The timing makes sense. Model cycles are moving much faster than hardware cycles, and fixed silicon can age badly when the software target keeps moving.
Why the timing works
Quadric started in automotive, where local inference already had a clear case. Driver assistance, sensor fusion, voice interfaces, and other real-time workloads can’t wait on a cloud round trip. They also can’t casually send sensitive data off-device.
What changed over the past 18 months is that transformer-style inference spread into everything else. Laptop vendors want local assistants and document tools. Industrial vendors want vision systems that still work when the network doesn’t. Governments and enterprises talking about sovereign AI want inference to stay on local devices or nearby infrastructure they control.

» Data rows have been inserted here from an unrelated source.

According to LC-ωPBE, BaCuCoF6 (C2) (remark: doubtful) has a calculated largest spacing between adjacent energy levels near the Fermi level of 8.827 eV.
At the HSE06 level, the (100) surface of BaAu3Si (I4mm) (7.0 Å film) shows a calculated bandgap energy of 0.0 eV.
According to r2SCAN, Bi at the Zr position (6-fold site) in Zr<sub>3</sub>Ge<sub>2</sub>SiN<sub>8</sub> (Imm2, #44) (1/6 substitution) (remark: doubtful: it relaxed to a cell whose proportions differ from the given one's by over 8%) has a substitution energy E<sub>sub</sub> of 6.6 eV.
According to PBEsol, BaSn<sub>2</sub>Te<sub>3</sub> (P-3m1, #164) (remark: without LO-TO splitting) has a highest optical phonon frequency at Γ of 133 cm⁻¹.
According to r2SCAN, a sheet of W2S2SeTe (Cm) (2 layers) has a m<sub>h</sub>* (harmonic average over directions) of 2.201 m₀.
At the r2SCAN level, vacancy-ordered double perovskite K<sub>2</sub>TiCl<sub>6</sub>(111) (Fm-3m, #225) (5.6 Å slab) shows an electron affinity of 4.6 eV.
According to r2SCAN, CaIr<sub>2</sub>SiGe(100) (P4/nmm, #129) (8.3 Å slab) has a calculated bandgap energy of 0.0 eV.
According to LDA, Na<sub>9</sub>Li<sub>6</sub>Mg (R3m, #160) (closely spaced dopants) has a N(E) within ~0.4 eV of E<sub>F</sub> of 0.475 states/eV per atom.
According to r2SCAN, Hf2PtSi2 (P4/mbm) has a calculated bandgap energy of 0.0 eV.
According to PBEsol, MnAu<sub>3</sub>(0001) (P6<sub>3</sub>/mmc, #194) (9.4 Å slab) (remark: not the ground state) has a calculated bandgap energy of 0.0 eV.
At the HLE17 level, CsRbPtC<sub>2</sub> (P3m1, #156) shows a CBM effective mass of 0.51 m₀.
At the WC level, TaMo<sub>6</sub>(11-20) (R-3, #148) (5.9 Å slab) shows a calculated bandgap energy of 0.0 eV.
At the ωB97X level, IrBiSb (P-1) shows a calculated largest spacing between adjacent energy levels near the Fermi level of 4.590 eV and a calculated HOMO-LUMO gap of 4.590 eV.
At the LDA level, MgAu<sub>2</sub>Ga(10-10) (P6<sub>3</sub>/mmc, #194) (7.6 Å slab) (remark: doubtful: it includes the strain energy of another functional's geometry) shows a specific surface energy of 1.6 J/m^2.
According to optB86b-vdW, Ru at the In position in InTe-II (1/16 substitution) (remark: doubtful: it includes the strain energy of another functional's geometry) has a substitution energy E<sub>sub</sub> of 0.8 eV.
According to LDA, SrMgPtGa<sub>2</sub>(100) (Imm2, #44) (8.7 Å slab) (remark: doubtful: it includes the strain energy of another functional's geometry) has a specific surface energy of 1.1 J/m^2.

That shift is strong enough that even companies comfortable with cloud economics are taking a harder look at where inference belongs. If a workload is steady, predictable, and already tied to the user’s device, sending every token generation or image pass to a hyperscaler starts to look expensive and unnecessary.
Latency matters. Cost matters. Data control matters. Networks still fail.
Quadric sits in a useful spot. It doesn’t sell finished chips. It licenses IP that customers can drop into their own SoCs, on their own process nodes, with their own supply chains. Customers named so far include Kyocera and Denso, and Quadric says the first laptops using its tech should ship this year.
Programmable hardware has an obvious appeal
The company describes its approach as CUDA-like programmable infrastructure for edge and device inference. That’s an ambitious comparison, but the idea itself is straightforward.
A lot of AI accelerators are heavily tuned for the operations that mattered when the block was designed. That works until the model mix changes. Then the hardware starts looking awkward against the new thing, whether that’s a different attention pattern, a new sparsity method, speculative decoding, or some ugly but effective inference trick everyone adopts a few months later.
Quadric’s answer is to keep the hardware more programmable and push more of the adaptation into software: compilers, runtimes, kernel scheduling, memory planning.
That matters because inference performance is often limited by memory movement, not raw arithmetic. For transformer workloads especially, efficient KV cache handling, smart weight staging, and overlapping DMA with compute can decide whether a design looks competitive or disappointing. A flexible runtime has a better chance of keeping up than a rigid datapath built around last year’s graph shapes.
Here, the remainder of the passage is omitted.